Monday, April 07, 2003
He who knows only his own side of the case knows little of that. His reasons may be good, and no one may have been able to refute them. But if he is equally unable to refute the reasons of the opposite side, if he does not so much as know what they are, he has no grounds for preferring either opinion....Nor is it enough that he should hear the arguments of adversaries from his own teachers, presented as they state them, and accompanied by what they offer as refutations....He must be able to hear them from persons who actually believe them, who defend them in earnest and do their utmost for them. He must know them in their most plausible and persuasive form; he must feel the whole force of the difficulty which the true view of the subject has to encounter and dispose of, else he will never really possess himself of the portion of the truth which meets and removes that difficulty.
-John Stuart Mill, On Liberty
There's a need for intelligent dissent, if only to make right opinion into knowledge, and, frankly, Democracy Now! just isn't cutting it. Amy Goodman: get a job.
Sunday, April 06, 2003
Friday, April 04, 2003
Thursday, April 03, 2003
Wednesday, April 02, 2003
Philosophy is to be studied, not for the sake of any definite answers to its questions, since no definite answers can, as a rule, be known to be true, but rather for the sake of the questions themselves; because these questions enlarge our conception of what is possible, enrich our intellectual imagination and diminish the dogmatic assurance which closes the mind against speculation; but above all because, through the greatness of the universe which philosophy contemplates, the mind is also rendered great, and becomes capable of that union with the universe which constitutes its highest good.
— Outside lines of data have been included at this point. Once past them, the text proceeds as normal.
DFT results

formula & space group & case & theory & remark & result \\
\hline
bond cleavage in Mo(NH)(CO)2* yielding MoN(CO)2* and H* on the Mo/N-terminated (001) facet of β-phase Mo2N & - & - & harmonic transition-state theory on rev-vdW-DF2 & this method missed its lab check on barriers & log10(kf/s⁻¹) at 200 °C 4.8; log10(kf/s⁻¹) at 300 °C 6.3; log10(kf/s⁻¹) at 400 °C 7.3; log10 of the reverse rate constant in s⁻¹ at 300 °C, per site at unit coverages 5.0 \\
cation-deficient wurtzite Zn0.67Mg0.33O with 4.17% of cation sites vacant to compensate Al on 8.33% of cation sites & - & no applied stress, one SQS realization with cell contents Zn26Mg16Al4O48 & r2SCAN+rVV10 & not checked against measurements & open-circuit LA velocity along c, vL^D 6.52 km s⁻¹ \\
α-cristobalite SiO2(101) with 2.4 OSiMe3 and 2.4 OH per nm² & - & surface C atom (bonded to 3 H, and to C of the adsorbate; 2.0 Å below the adsorbate-free surface's top heavy atom) beside reacted hexafluorobutadiene (turned into C5H3F6 (with CH3 from the slab, on Si)), coverage 0.61 per nm² & r2SCAN on r2SCAN+rVV10 geometries & one of several forms of this termination; other products may be lower & atoms-in-molecules (AIM) charge on C in the ground state 0.01 e; q_Bader(C) with the core hole (hole charge included) -1.12 e \\
clean TiN(100) & - & reaction [C2H5O]* + MoCl5 → Cl* + [C2H5O]MoCl4 at a full inhibitor layer of ethanol (bound by EtOH → C2H5O* + ½ H2; 6.7 per nm²), 1.78 nm² supercell & r2SCAN+rVV10 & not checked against measurements; from a constrained structure, not a true saddle; the adsorbed precursor is ionized, so this holds only at about one per cell & activation energy from the adsorbed state 1.65 eV \\
gaseous BBr3(thf) & - & name: tribromo(tetrahydrofuran)boron & ωB97M-V//ωB97X-D3(BJ) & - & bromine 4p content of the orbital vacated by vertical electron removal 100 %; rms radius of the hole orbital for vertical ionization 2.3 Å \\
the gas-phase reaction InBr3(OMe2) → InBr3 + Me2O & - & - & CCSD(T)//PBE0-D3(BJ) & - & BDE at 298 K 95.7 kJ/mol \\
elementary step RuO2* + * → RuO* + O* on RuAl(100) with Al termination & - & - & harmonic transition-state theory on r2SCAN+rVV10//rev-vdW-DF2 & the same calculation in rev-vdW-DF2 missed its lab check on barriers; an earlier saddle may be higher; only an estimate, as no saddle converged & log10(kf/s⁻¹) at 200 °C 2.8; log10(kf/s⁻¹) at 300 °C 4.4; log10(kf/s⁻¹) at 400 °C 5.6; log10 of the reverse rate constant in s⁻¹ at 300 °C, per site at unit coverages 8.3; log10 of the reactive sticking probability at 300 °C 0.0 \\
GaP & - & C at the Ga position, charge state -1, off-center C, free-carrier scattering neglected & PBEsol (partly with r2SCAN force constants) + T-matrix and Boltzmann transport & the same calculation in r2SCAN missed its lab check on dopants that give free carriers; the defect's scattering is probably a little low; from a small supercell, whose images affect the defect strongly & defect density threshold for 10% suppression of κph at room temperature 3.1e+18 cm^-3; defect density threshold for 50% suppression of κph at room temperature 4.5e+19 cm^-3 \\
amorphous InGaZnO4 generated with a cooling rate of 270 K/ps & - & Zn atom (neighbours O at 1.82, 1.87 and 1.99 Å; nearest metal Zn at 2.90 Å; 2.66 Å from the defect) at interstitial H (charge +1; as a hydroxyl; nearest metals Zn at 2.3 Å, In at 2.6 Å, Ga at 2.6 Å, Zn at 2.7 Å and In at 3.0 Å) & HSE06 on r2SCAN geometries & such values missed their lab check; a learned potential made the glass & C_Q(⁶⁷Zn) 53.1 MHz; EFG tensor asymmetry 0.74 \\
gas-phase dissociative ionization e⁻ + WCl5(OMe2) → WCl4(OMe2) + Cl⁺ + 2 e⁻ & - & - & ωB97M-V//ωB97X-D3(BJ) & not checked against measurements & 0 K thermochemical threshold energy 15.60 eV \\
Y3Zn11 & Immm, No. 71 & structure optimized with r2SCAN, axes chosen so that c > b > a & HSE06 & - & average carrier speed at the Fermi level 6.53 ×10⁵ m/s \\
H-terminated Si(111) with one H per top-layer Si atom & - & etch step (*Si)SiH2F + HCl(g) → *SiH + SiH2ClF(g) (HCl breaking the last Si-Si back bond), 1.15 nm² surface cell & transition-state theory on rev-vdW-DF2//r2SCAN+rVV10 & r2SCAN+rVV10 missed its lab check on barriers & log10 of the rate per vacant site in s⁻¹ for barrier crossing from the gas phase, 1 Torr and 25 °C -14.2; log10 of the rate per vacant site in s⁻¹ for barrier crossing from the gas phase, 1 Torr and 250 °C -7.2; log10 of the rate per vacant site in s⁻¹ for barrier crossing from the gas phase, 1 Torr and 600 °C -3.3; log10 k (k in s⁻¹) at 25 °C, starting from the adsorbed state -7.9; log10 k (k in s⁻¹) at 250 °C, starting from the adsorbed state 0.3 \\
Y single atom + V_Te(top) + V_Te(bottom), same column, in free-standing 1H-MoTe2 monolayer & - & adsorption configuration, supercell of 61 atoms excluding the adatom & r2SCAN+rVV10 & - & HOMO level, with the atom-side vacuum level as zero -4.48 eV; E_LUMO − E_vac (atom side) -3.76 eV \\
gaseous AlBr3(OMe2) & - & name: tribromo(dimethyl ether)aluminium & PBE0-D3(BJ)//ωB97X-D3(BJ) & not checked against measurements & vertical IP 9.54 eV; adiabatic ionization energy 9.17 eV; EA_ad (anion is a loosely bound fragment complex) 0.53 eV; VDE of the anionic complex of weakly interacting fragments 2.88 eV \\
non-defective In–O bond near the a-Al2O3/In2O3(001) (bixbyite) interface & - & 0.6 Å into the bixbyite In2O3 from interface 2, total charge 0, reaction: In-O + H2 → In-H + H-O & HISS & one path at one site in one model; not checked against measurements & initial-state energy relative to the isolated neutral site and gas-phase H2 0.55 eV; saddle-point energy relative to the neutral site and H2 at infinite separation 1.93 eV; relative energy of the final state (zero: separated neutral site and H2 gas molecule) 1.81 eV \\
ZnTe & - & P at the Te position, Δμi = 0 for all elements, relative to the elemental phases & r2SCAN+rVV10 with HSE06 band edges & not checked against measurements & energy of defect formation with the Fermi level at the gap centre 0.45 eV; q minimizing the formation energy E_f(q) at EF = Eg/2 above the VBM -1 e \\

Hokum and hogwash. Put all that into less high-minded language, and we shall have: Philosophy is useless for any real endeavor, but studying it is important for the young, that they may believe nothing to be true and be proper little skeptics. We've seen this before. Great God! I'd rather be a materialist suckled at a creed outworn than listen to this nonsense, which went out of style with Hume, who is as far beyond Russell as the moon beyond a firefly.
I dislike 'Bulverism', as C.S. Lewis called it, a.k.a. the argumentum ad hominem. But Russell's willful misunderstanding and misstatement of the positions of the philosophers he discusses gives rise to a belief that he is far more comfortable without the truth than with it; that he distrusts any conclusion, although he is perfectly willing to use the fruits of science so long as it is refused the title of absolute truth; and that he wishes for nothing more than to abandon philosophy's great problems (which to him, rather than Kant's liberty, immortality, and god, are certainty and solipsism) as insoluble. His argument against Hegel, in particular, is poorly thought out and more poorly expressed.
I'm going to close with a passage from Galen, a genuine seeker of knowledge and one who understood the philosophy which was at the root of his work.
Some of these people [materialists] have even expressly declared that the soul possesses no reasoning faculty [indeed, earlier Galen states that atomism precludes a belief in the soul], but that we are led like cattle by the impression of our senses, and are unable to refuse or dissent from anything. In their view, obviously, courage, wisdom, temperance, and self-control are all mere nonsense, we do not love either each other or our offspring, nor does the god care anything for us.
Odell Shepard, author of The Lore of the Unicorn says something striking of medieval scientists, that they expected wonders of the world and were not surprised to find them. Those who get out in the world, instead of pontificating about it from London, might find the same.